The dry, gritty bits:
Organisation We took two cars and individual tents. I took my expedition stove (MSR XGK) and 2.6 litres of petrol for the bulk of water boiling (used 1.8 litres). We also took 3 gas stoves (Pocket Rocket or similar) with compatible fuel cans. We cooked on open fires whenever possible (how many times?). Breakfast and supper were be from communal supplies; we were each responsible for our own day snacks and lunches.
Tides Our week began with Spring tides and ended on neaps. Tidal information was gleaned from: Scottish Sea Kayak Trail (Simon Willis, Pesda Press); Maptech charts (info hand drawn onto OS 1:50 maps); West Coast of Scotland Pilot (Admiralty); HW Oban (internet).
Weather forecast A Jura resident said the locals find XCWeather.co.uk the most accurate. we found it very good, although I missed the context of a synoptic diagram.
Communications Phone networks: Vodaphone and 02 generally ok, but Orange non-existent. If internet was unobtainable Tash phoned her partner in London to get the XC Weather forecast. Andy and I carried (and used) VHF radios.
Food & water We carried more than enough food for 7 days and topped up with water twice, each carrying 15 litres (a bag behind the seat & one in front of our feet).
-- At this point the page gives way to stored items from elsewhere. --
Calculated properties

We ran r²SCAN on Ti2SnSi3 (C2221, No. 20) and found that its mean energy of a set of vacancies is 1.74 eV.

We ran r²SCAN on SrRhSi (P4/nmm) and found that its mean energy of a set of vacancies is 1.93 eV.

We ran r2SCAN+rVV10 on Ba11Bi10 (Immm, No. 71) and found that its mean energy of a set of vacancies is 0.83 eV.

We ran r²SCAN on Ti3Rh5 (Pbam) and found that its mean energy of a set of vacancies is 1.73 eV.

{"formula": "amorphous InGaZnO4 of low density (5.24 g/cm³)", "case": "H atom (of a hydroxyl; nearest O at 1.005 and 1.68 Å; its O has Ga at 1.88 Å (which has 4 O), Zn at 1.93 Å (4 O)) at interstitial H (charge +1; as a hydroxyl; nearest metals Ga at 2.5 Å, Zn at 2.5 Å, Zn at 2.9 Å, In at 3.1 Å and In at 3.4 Å)", "xc": "LAK on r²SCAN geometries", "remark": "such values missed their lab check, which had only other elements; a learned potential made the glass", "²H QCC (C_Q) [MHz]": 0.181, "electric field gradient asymmetry parameter": 0.14}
Calculated properties

formula	system	functional	remark	result
amorphous phase of InGaZnO4 (270 K/ps quench)	O atom (bonded to 1 In, 2 Ga and 1 Zn; 2.77 Å from the defect) at an O vacancy holding one H (charge -1; as H on metal; the missing O was bonded to 1 In, 1 Ga and 2 Zn; nearest metals Zn at 1.7 Å, Zn at 1.8 Å, Ga at 1.8 Å, In at 2.6 Å and Zn at 3.3 Å)	HSE06 on r2SCAN geometries	such values missed their lab check; a learned potential made the glass; it may ionize in a larger cell; metals trap two of the electrons, and in HSE06 such forms are almost never as stable as charge +1	¹⁷O QCC (C_Q) -3.39 MHz
splitting of chemisorbed CH3CH2CH3 into adsorbed CH3CH2CH2 and a hydrogen adatom on Al-terminated Al3Ti(110)	-	RPBE//rev-vdW-DF2	-	apparent activation energy relative to the gas-phase reactant 2.01 eV
Ru(0001)-p(2×2)-O (θ = 1/4, hcp sites)	surface Ru atom (bonded to H and 9 Ru; 1.2 Å below the adsorbate-free surface's top heavy atom) beside intact adsorbed GaMe3, coverage 0.99 per nm²	PBEsol ΔSCF on r2SCAN+rVV10 geometries	its lab check passed, but had no case like this; at best metastable, as a reacted form is lower	Ru 3d5/2 core-electron binding energy (CEBE) from EF on a scale anchored to one measured line 279.64 eV; XPS chemical shift of Ru 3d5/2 from the substrate component -0.35 eV
a-SiO2 with OH coverage of 4.1 nm⁻²	Cl atom (in ClZr; bonded to Zr) of the adsorbed product of the step O-H* + (O)2ZrCl2* → (O)3ZrCl* + HCl (earlier: ZrCl4 binds at O-H and loses Cl as HCl, then the grafted group loses Cl as HCl to another O-H), coverage 0.69 per nm²	PBEsol ΔSCF on r2SCAN+rVV10 geometries	its lab check passed, but had no case like this; one small patch, and a learned potential made the glass; the surface is metastable, as it has a lower form; the product may have lower forms	binding energy Eb of the chlorine 2p3/2 level with respect to the vacuum level of the surface without adsorbates (calibrated to one measured line) 205.03 eV
m-hafnium dioxide	interstitial indium diffusion, path: the lowest for long-range travel within one plane, charge +3	PBEsol	a rival form or path lies close; not checked against measurements	pressure derivative of the migration barrier, dE_m/dP 10.2 Å3; slope of migration energy vs. tensile biaxial strain in the (001) plane -45 meV/%; slope of the hopping barrier versus tensile strain for uniaxial loading along [100] -67 meV/%
0.5 ML O(3-fold hollow)/Mo(110)-(2×1)	C atom (bonded to 3 H and C; C-C 1.53 Å) of intact adsorbed GaEt3, coverage 0.89 per nm²	r2SCAN+rVV10	at best metastable, as a reacted form is lower	length of the shortest carbon–hydrogen bond 1.09 angstrom; largest bond length d(C–H) 1.10 angstrom; height relative to the topmost heavy atom of the surface before adsorption 2.8 angstrom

According to PBEsol, MnPtCu2 [P4/mmm] has a DOS near E$_{F}$ (about ±0.2 eV) of 0.335 states/eV per atom, a mean Fermi speed of 5.119 10⁵ m/s, a DOS spin polarization near E$_{F}$ of -24.24 %, a largest atomic spin magnetic moment of 3.801 μB, a spin-orbit-induced magnetic anisotropy energy (positive for an easy axis) of -0.313 meV/atom and a MAE per unit volume (positive for easy-axis anisotropy) of -3.883 MJ/m³.
At the PBEsol level, hexagonal BaMnCO$_{3}$F$_{2}$ [P6$_{3}$/m] (FM ordering) shows an E$_{form}$ of -2.35 eV atom⁻¹.
At the LAK level, hedenbergite (CaFeSi$_{2}$O$_{6}$) (antiferromagnetic order between adjacent (001) planes) shows a largest atomic spin magnetic moment of 3.671 μB.
At the PET-OMat-S (machine-learned potential) level, rhombohedral Be$_{2}$Mg$_{3}$Se$_{2}$Te$_{3}$ [R3m] (+1% biaxial strain parallel to (0001)) shows an average volume per atom of 27.2 Å³ per atom.
According to LDA, hexagonal RbZnCO$_{3}$F [P$\bar{6}$m2] (remark: doubtful: it includes the strain energy of another functional's geometry) has an E$_{form}$ of -1.83 eV atom⁻¹.
As measured, RbMnSb (P4/nmm) has an ordered moment of 4.22 μB (for Mn, at 9.9 K, by neutron diffraction). According to r²SCAN, tetragonal RbMnSb [P4/nmm] (remark: not the ground state) has a DOS near E$_{F}$ (about ±0.2 eV) of 0.266 states/eV per atom, a DOS spin polarization near E$_{F}$ of -74.10 % and a largest atomic spin magnetic moment of 4.406 μB.
According to r²SCAN, trigonal Ge$_{3}$Si$_{2}$C [P3m1] (P = 4 GPa) has an a-axis lattice constant of 3.640 Å, a lattice parameter c of 18.30 Å, a crystallographic density D$_{x}$ of 4.524 g/cm^3, an avg. NN distance r$_{NN}$ of 2.165 Å, a min. Si–1NN distance of 1.906 Å and a maximum distance from Si to its first-shell neighbors of 2.383 Å.
At the TPSS level, tetragonal LiFeP [P4/nmm] (P = 1.5 GPa) shows a DOS near E$_{F}$ (about ±0.2 eV) of 0.510 states/eV per atom.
Calculated properties

formula, space group, functional, result
KRhF4, C2/c, r²SCAN, r2SCAN gap without the coupling 1.43 eV
AgRuO₃, "Pmmm, orthorhombic", r²SCAN, calculated band gap 0.0 eV
Pd9InBi2, P4/mmm, r²SCAN, permittivity at 633 nm (ε1) -8.4; permittivity at 633 nm (ε2) 36
LiAlPo₂, "I4̄2d, tetragonal", r²SCAN+rVV10, energy above hull 0.0 meV/atom; cohesive energy 3.12 eV/atom; density 5.76 g/cm³; formation energy with spin-orbit coupling -0.452 eV/atom
NaEuCr₂O₈, "I4̄m2, tetragonal", r²SCAN shifted to the HSE06 gap, onset of direct absorption at 1 per μm 3.17 eV; calculated onset above band gap 0.04 eV; onset of direct absorption at 10 per μm 3.28 eV; direct absorption at 589 nm 0.00 per μm; efficiency of an ideal solar cell 0.5 μm thick by direct absorption 2.9 %
Y₄Ga₃Si, "Pmm2, orthorhombic", r²SCAN, magnetic moment 0.2 μB per atom
Co₂Ga, "I4/mmm, tetragonal", r²SCAN, plasma frequency 6.77 eV; rms Fermi velocity 5.52 ×10⁵ m/s; resistivity times mean free path 8.49 ×10⁻¹⁶ Ω m²; lowest plasma frequency 6.69 eV; highest plasma frequency 6.93 eV; resistivity times mean free path along best axis 7.90 ×10⁻¹⁶ Ω m²
Y₂RhAgAl₄, "Amm2, orthorhombic", r²SCAN, absorption of a small sphere in water (400 to 700 nm) 17 μm²/μm³; absorption of a small sphere in water (700 to 1350 nm) 5.1 μm²/μm³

Simulation summary

crystal & symmetry & system & functional & remark & substitution energy [eV] \\
\hline
YVO4 & I41/amd & Nb substituting for Y, 1 in 6 & hybrid DFT (HSE06) & doubtful: it includes the strain energy of another functional's geometry & 5.64 \\
BaSi2-type BaGe$_2$ & - & La-for-Ba substitution (9-fold site), sublattice concentration 1/16 & DFT (LDA) & doubtful: it includes the strain energy of another functional's geometry & 0.14 \\
V$_2$MoAl & No. 131 & Re-for-Mo substitution, sublattice concentration 1/8 & MACE-MPA-0 (machine-learned potential) & - & -0.12 \\
B$_4$PAs$_2$Sb & No. 160 & Si-for-B substitution (next to 4 As), sublattice concentration 1/16 & MACE-MPA-0 (machine-learned potential) & - & 0.71 \\
RbLaTl2Br6 & R3 & strontium-on-rubidium substitution, substitution level 1/4 & PET-OMat-S (machine-learned potential) & - & -0.65 \\
Cd3Zn5S5Se3 & Pm & P substituting for Se (next to 3 Cd and 1 Zn), 1 in 6 & MACE-MPA-0 (machine-learned potential) & - & 1.26 \\
Ag3AsS4 & Pmn21 & W substituting for Ag (site 2 of 2), 1 in 12 & r²SCAN-L & doubtful: it includes the strain energy of another functional's geometry & -0.91 \\
TaMoC$_2$ & No. 143 & Zr-for-Ta substitution (site 1 of 3), sublattice concentration 1/9 & DFT (r2SCAN) & - & 0.56 \\
Ti$_2$As & No. 157 & Sc-for-Ti substitution (12-fold site), sublattice concentration 1/18 & hybrid DFT (HSE06) & - & 0.01 \\
Sn3Te & P4/mmm & Pb substituting for Sn (next to 4 Sn and 2 Te), 1 in 24 & DFT (LDA) & doubtful: it includes the strain energy of another functional's geometry & 0.01 \\
delafossite ScCuO$_2$ & No. 166 & La-for-Sc substitution, sublattice concentration 1/13 & hybrid DFT (HSE06) & doubtful: it includes the strain energy of another functional's geometry & 1.50 \\
Ga$_7$AlN$_5$As$_3$ & No. 1 & Cd-for-Ga substitution (site 7 of 7), sublattice concentration 1/14 & DFT-PBEsol & doubtful & -0.16 \\
FePd$_3$ & No. 194 & Co-for-Fe substitution, sublattice concentration 1/6 & DFT (r2SCAN) & - & 0.71 \\
Sc$_6$MoAs$_2$ & No. 189 & Lu-for-Sc substitution (12-fold site), sublattice concentration 1/18 & hybrid DFT (HSE06) & - & 0.45 \\
HfGe$_4$SiN$_8$ & No. 160 & C-for-N substitution (next to 1 Si), sublattice concentration 1/32 & DFT-PBEsol & - & 3.38 \\
Ti & No. 191 & substitutional Sc (14-fold site), sublattice concentration 1/36 & DFT-PBEsol & - & 0.22 \\
Ga3Al2P4Sb & Cm & Sn substituting for Al (next to 4 P), 1 in 6 & DFT (r2SCAN) & - & 2.37 \\
Tl$_2$Pd$_3$Se$_4$ & No. 69 & Mg-for-Tl substitution, sublattice concentration 1/8 & PET-OMat-S (machine-learned potential) & doubtful: it relaxed to a cell whose proportions differ from the given one's by over 8% & 0.04 \\
ScOF & Pnma & N substituting for O, 1 in 16 & DFT-PBEsol & - & 5.96 \\
PbO & P4/nmm & Rh substituting for Pb, 1 in 16 & rVV10 & - & 2.29 \\
CaZn$_2$Si$_2$ & No. 139 & As-for-Si substitution, sublattice concentration 1/10 & PET-OMat-S (machine-learned potential) & - & -0.05 \\
CaAu$_8$Al$_4$ & No. 12 & Ge-for-Al substitution, sublattice concentration 1/8 & hybrid DFT (HSE06) & - & 1.30 \\
Ga$_5$Al$_3$P$_5$As$_3$ & No. 1 & Zn-for-Al substitution (next to 1 As, 1 Ga and 2 P), sublattice concentration 1/6 & DFT-PBEsol & - & 0.76 \\
Hf$_3$TiS$_5$Se$_3$ & No. 8 & Sb-for-Se substitution (next to 2 Hf and 1 Ti), sublattice concentration 1/9 & PET-OMAD-S+D3(BJ) (machine-learned potential) & - & 2.22 \\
With r2SCAN ΔSCF, we obtain for the point defect Ir_Al in aluminium nitride (charge +2, atom: Al with 4 N at 1.86 to 1.95 Å, 3.0 Å from the defect) (remark: such values missed their lab check, which had only other elements) an Al 2p core-level binding energy shift from the defect-free crystal of 1.04 eV, an initial-state contribution to the Al 2p core-level shift relative to the perfect crystal of 1.09 eV and a final-state relaxation contribution to the Al 2p BE shift from the perfect-lattice value of -0.05 eV. Calculations on a freestanding (001)-oriented monoclinic HfO2 (P21/c) thin film with a thickness of 6 cation layers (26 Å² surface cell, 2 HCl added to each of the top and bottom faces) with HSE06 on r2SCAN+rVV10 geometries (remark: not checked against measurements; sensitive to the arrangement of H; the k-mesh can miss a band edge) yield an ionisation potential averaged over the two faces of 8.71 eV, a χ (mean of both faces) of 3.95 eV and a calculated band-gap energy (counting any surface states) of 4.77 eV.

PtSe2, two-dimensional (2D) nanosheet, biaxially strained in plane by +4.8%; PBE; ionization energy: 5.6 eV
InAl2Sb3 in P3m1, -0.5% uniaxial strain along [0001]; PBE+D3; E_strain: 0.183 meV per atom; uniaxial stress (tension positive): -0.432 GPa
defect chalcopyrite CdIn2Se4, (100)-plane biaxial strain: +3.6%, cell clamped out of plane; PET-OMAD-S (machine-learned potential); E_strain: 13.10 meV per atom; direction-averaged in-plane stress σip (positive for tension): 1.904 GPa
TaNbPt6 in P4/mmm, no. 123; PBE; formation energy per atom: -0.5 eV/atom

Wild food We took fishing handlines and telescopic rods but didn't use the rods. Mackerel 'feathers' v.productive. Tash collected mussels for 1 meal but general absence. 2 books(Tash): Food for Free; Seaweeds. Need more practice!
Contacts or glasses Both Esther and Tash wore contacts with two incidents. One stuck in Tash's eye - very sore. Wind blew one of Esther's out (don't ask how!). Safety wise this is a risk as depth and distance perception is screwed up so if responsible for navigation or this happened early in the day with no chance of fixing - tricky. But, you can paddle blind in one eye. Glasses would work but splashes leave marks and can be uncomfy over time.
Clothes Absolutely crucial to keep one pair of dry clothes to wear once landing. Sleeping in wet clothes does dry them out but the first hour or so in the sleeping bag is a bit cold! Even though your dry trousers and cag would keep you dry on land, the sweat inside means you need alternative waterproof coat and trousers for camping.
Tents Do not go on a multi-day trip with a coffin like tent! You need space to have clothes and kit in your tent, and if we'd ended up stuck by weather for a day or so I'd have been crashing someone else's tent for sure!
What I'd do differently: Nick:
- teach people how to use my petrol stove beforehand so all could share morning tea duty!
- organise a rota for cooking and washing-up
- wear a dry suit or dry trousers (saltwater rash after 3 days was no fun!)
- pack less things I might need, and full waterproof gear - and a second pair of shoes
- bigger tent
- maps should only be copied and laminated in A4 size. A3 is too big to use easily
- use moisteriser on my face and hands every night!